We’ve always thought that the less you drive, the less you should pay for your car insurance. That’s the whole idea behind our pay-by-mile approach.
The more of your overall costs that we link to driving the more opportunity you have to save. So we’ve taken the decision to reduce the fixed cost portion of our premiums by as much as we can. This means more of the cost is shifted over to the per-mile rate.
That means every mile you drive under your estimate is saving you a bigger proportion of your cover than it would before.
It could be that your overall cost has still gone up, though. That’s because, at the same time we’ve made this change, inflation has been hitting the global economy hard.
Inflation impacts different products and services differently. Unfortunately, a lot of the costs that come with providing car insurance have gone up way above the general rate of inflation.
Because of shortages of parts and labour, repairs are much more expensive than they were a few years ago - and take longer to complete.

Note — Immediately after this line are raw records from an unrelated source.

First-principles data

Calculations on GeRh₂Sn₆ (P-3m1, #164) with r2SCAN yield a formation energy of -0.21 eV per atom.

Calculations on a (01-15)-oriented C₃Ti₂W₂ surface (R-3m, #166) with r2SCAN yield an electron work function of 3.96 eV.

Calculations on BiF₂MoNNi₂O₄ (Cm, #8) with r²SCAN+rVV10 yield a magnetic moment of 0.00 μ_B/atom.

With r2SCAN, we obtain for a (110)-oriented antifluorite GeMg₂ surface a surface energy per unit area of 0.84 J/m2.

With r2SCAN, we obtain for NiPd₇ (Fm-3m, #225) a mass density of 11.48 g/cm3, an energy relative to competing phases of 29 meV/atom and an electronic density of states at the Fermi level N(E_F) of 1.36 per eV per atom.

Calculations on O₄PdSc₂ (Pbcn, #60) with r2SCAN yield a magnetic moment of 0.00 μ_B/atom.

Calculations on NbSn₃Te₅ (P1, #1) with r²SCAN+rVV10 yield a volume per atom of 31.1 Å3/atom.

With r2SCAN, we obtain for AgMoO₅Sc (Pnma, #62) a mass density of 4.99 g/cm3, an energy relative to competing phases of 75 meV/atom and a cohesive energy of the solid of 5.60 eV per atom.

Calculations on I₂O₃Si₂ (C2, #5) with HSE06 yield a calculated minimum direct energy gap of 5.33 eV.

With r²SCAN+rVV10, we obtain for Bi₂GaSnTe₆ (P-1, #2) a magnetic moment of 0.00 μ_B/atom.

With r²SCAN+rVV10, we obtain for HoCCl6 (P-31m) a volume per atom of 28.4 Å3/atom.

Calculations on Cu3FeRh4O9 (C2/m) with r²SCAN+U yield a volume per atom of 11.5 Å3/atom.

With r2SCAN, we obtain for O₃₂PPt₈ReS₆ (P-4, #81) a volume per atom of 13.9 Å3/atom.

Calculations on GaMoSc₂ (Fm-3m, #225) with r2SCAN yield a formation energy of -0.18 eV per atom.

With r²SCAN+rVV10, we obtain for Sb₃Sc₂Si₅ (P-1, #2) a formation energy of -0.35 eV per atom.

Calculations on OPtSn (R32, #155) with r²SCAN+rVV10 yield a formation energy of -0.81 eV per atom.

Calculations on BiCu₅Y₂ (P-6m2, #187) with r2SCAN yield a magnetic moment of 0.00 μ_B/atom.

Calculations on the (0001) surface of Na6Cd2O2(O2)3 (P-6m2) with r²SCAN+rVV10 yield an ionisation energy of 1.27 eV.

With r²SCAN+U, we obtain for MnO₆SrW (Pmmm, #47) a formation energy of -2.33 eV per atom.

Calculations on In₄O₅W (P2₁/c, #14) with r2SCAN (remark: the magnetic order is undecided) yield a maximum local moment m_max of 0.20 μ_B, a μ_0M_s of 0.02 T, a magnitude of the spin polarisation of the Fermi-level density of states of 29 % and a ferromagnetic stabilization energy relative to the lowest competing magnetic order of 0.0 meV per magnetic atom.

Calculations on AsPdV (P-62m, #189) with r2SCAN yield a magnetic moment of 0.00 μ_B/atom.

Calculations on GeNbO (P-421m) with PET-OMat, harmonic, on a structure that the potential relaxed and DFT didn't yield a MLIP-predicted lowest ω_opt(Γ) (< 0 if imaginary) of -81 cm⁻¹, a highest zone-centre mode wavenumber from an ML force field neglecting LO/TO splitting of 774 cm⁻¹, a lowest phonon frequency at cell-doubling wavevectors from a machine-learning potential (negative if imaginary) of -81 cm⁻¹, a frequency of the most unstable phonon mode with a machine-learned interatomic potential (negative, or 0 if all modes are stable) of -81 cm⁻¹ and a phonon ω_max (MLIP) of 774 cm⁻¹.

As tend to happens in tough times, certain types of car crime have been on the up - which increases risk for everyone. And because of lack of supply, second car prices are very high - which makes them more expensive to replace like for like.
We know none of the above is your fault - but it does mean that, across the industry, prices are up on average.
Fortunately, we’re not your average insurance provider. With us, whenever you’re driving less, you’re paying less. So, even if your quote has gone up, you could still end up saving money.